Why It’s No Use Being A Tourist

The real magic happens when we live in the places, not when we have only glimpses of it.

Lucrezia and her grandparents. Photo by the author

After my trip to Italy, I had promised you and myself that I intended to write a series of articles with tips on where to stay, where to eat, etc. However, in total, I only wrote two articles, informative, detailed, and perhaps very good for those who need to organize drawers, arrange thoughts, and need order in their lives.

However, now that May comes to an end, and my 10-day trip to Italy seems some time ago, my reflections on it begin to settle down.

And I came to the simple conclusion, from the height of my privilege, that the writing no longer flowed because it lacked the emotion of yesteryear. It lacked the thrill of having lived there and alone. It lacked the freedom to set my own pace of what to visit, when, and why.

In 2016, Senigallia, sleeping alone at night and watching the sunrise. Photo by the author.

My two articles reflect all that absence of feeling. Maybe it’s because the trip was just that, a trip, and was fast, and we didn’t have time to settle our ideas and feel that buzz that tickles our stomachs.

Whatever the reason, something magical was missing in me, and if I thought this trip would cover me with inspiration, it did not.

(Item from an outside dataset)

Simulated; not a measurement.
{"formula": "OsC4O4Cl2", "space_group": "P4_2/mnm", "property": "refractive index and optical absorption", "method": {"name": "r²SCAN+rVV10 by independent particles, moved to HSE06's gap, without excitons, local fields, phonons or spin–orbit coupling", "program": "dft", "known_error": "In our tests on three crystals of molecules or rare-gas atoms the refractive index was 6 to 9% too high, partly because their relaxed cells are denser than the measured ones."}, "notes": ["If p, d or f levels of Os form a band edge, spin–orbit coupling mixes them, which can brighten a weak or forbidden transition, though not one that parity forbids.", "If this gap lies between the filled and the empty d levels of Os, excitations within that shell can absorb light far below it.", "The onsets rest on HSE06's gap, which is too narrow in such crystals, and leave out excitons, which lower a real edge and so take back much of that error, or reverse it. In our two tests, that gap lay 0.3 and 0.4 eV above the measured edge of absorption.", "Coordinates of k are in the reciprocal axes of the conventional cell.", "The remaining notes are on the crystal's structure and ground state.", "A real form can lie above another if it is made at high pressure or temperature. DFT can also misrank two forms, as r²SCAN puts rutile above anatase, and hcp Co above bcc.", "Another structure of this formula may hold other molecules, as an isomer does, and then isn't a form of the same compound.", "In a crystal of molecules, the gap in r²SCAN+rVV10 was typically 35 to 45% narrower than by G₀W₀ in our tests."], "caution": "Some of these results are doubtful; see the notes after them.", "structure": {"cell": {"a": 5.745, "c": 11.408}, "sites": [["Os", "2a", 0, 0, 0], ["C", "8j", 0.3307, 0.3307, 0.3769], ["O", "8j", 0.2385, 0.2385, 0.3024], ["Cl", "4f", 0.2979, 0.2979, 0]], "relaxed_in": "r²SCAN+rVV10", "starting_structure": "a measured one from the Crystallography Open Database"}, "values": {"refractive_index_at_long_wavelengths": 1.88, "electronic_permittivity": 3.54, "refractive_index_at_589_nm": 1.94, "refractive_index_at_589_nm_by_polarisation": {"across c": 1.9, "along c": 2.01}, "birefringence_at_long_wavelengths": 0.094, "birefringence_at_589_nm": 0.105, "abbe_number": 21, "onset_of_direct_absorption_at_1_per_μm_eV": 3.85, "onset_above_band_gap_eV": 0.17, "onset_of_direct_absorption_at_10_per_μm_eV": 3.9, "direct_absorption_at_589_nm_per_μm": 0, "efficiency_of_an_ideal_solar_cell_0.5_μm_thick_by_direct_absorption_percent": 0.2}, "ground_state": {"method": "r²SCAN+rVV10", "program": "dft", "energy_above_hull_meV_per_atom": 148, "magnetic_order": "none"}, "notes_on_the_results": {"notes": ["Every transition is moved up by 0.97 eV, which makes the least direct gap 3.78 eV, as in HSE06. The band gap in HSE06 is 3.69 eV, and without phonons nothing is absorbed between the two.", "The transition across r²SCAN+rVV10's least direct gap, at a point near k = (0.25, 0.25, 0.5), is forbidden or nearly so: its Kane energy 2|p|²/m is under 0.01 eV. The first transition at that point whose mean Kane energy is 1 eV or more lies 2.39 eV higher.", "The polarisations' onsets lie close together: their spread, from where one reaches 1 per μm to where all do, is 0.02 eV.", "Up to 11 eV, the mean ε₂, smoothed by 0.1 eV, has 7 peaks, of which the lowest in energy and the most prominent are 2.0 at 4.0 eV, 2.0 at 4.9 eV, 13 at 6.7 eV and 7.0 at 7.5 eV.", "Spin–orbit coupling, which is left out, narrows the least direct gap by 0.13 eV, and may move the onsets by as much.", "The remaining notes are on the crystal's structure and ground state.", "Another structure of this formula, a measured one (COD 1528576) in space group C2/c, lies 50 meV per atom below the crystal."]}, "run_times": {"this_property": ["HSE06 single point with band energies (22 atoms, 32 k-points, bands at 2 k-points): 45 s on 16 vCPUs (Intel Xeon).", "r²SCAN+rVV10 single point with independent-particle optics (22 atoms, 75 k-points, 156 bands, k·p interpolation between the k-points): 99 s on 4 vCPUs (Intel Xeon).", "r²SCAN+rVV10 single point with independent-particle optics (22 atoms, 75 k-points, 1 k-point for the optics, 48 empty bands): 55 s on 4 vCPUs (Intel Xeon).", "Together these used 22 vCPU-minutes."]}}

Having been a tour guide myself and knowing the industry up close, I had refused to use it. However, I now realize that I didn’t escape its clutches. When I was a guide, I used to observe tourists as if they were another class of human beings, and I always thought to myself, “poor things, they don’t know what they are visiting or even what they are seeing!” — I too was young and arrogant in my thinking.

However, this life of work and observing who I was serving made me quit my job and leave my country, and unlike many, go where I felt good, to my comfort zone. I quickly got a job as a babysitter when I lived in Italy. Home and food provided, plus a salary almost equal to my salary as a tour guide in Portugal.

But the best thing about these two phases of my life was the opportunity to see, feel, explore, and live Italian life as if I were Italian. I learned the language or parts of it. I talked to many people, slept on sofas, was taught how to cook, cried on the shoulders of friends of any age, slept on deserted beaches, and some stories were funny but perhaps too strange to share! Who knows, one day.

When you live something this beautiful, at an age when life seems eternally young, the most beautiful texts spring from you. There is a joy in living such as I have never felt, and the world doesn’t seem to be that globe full of obstacles in front of us.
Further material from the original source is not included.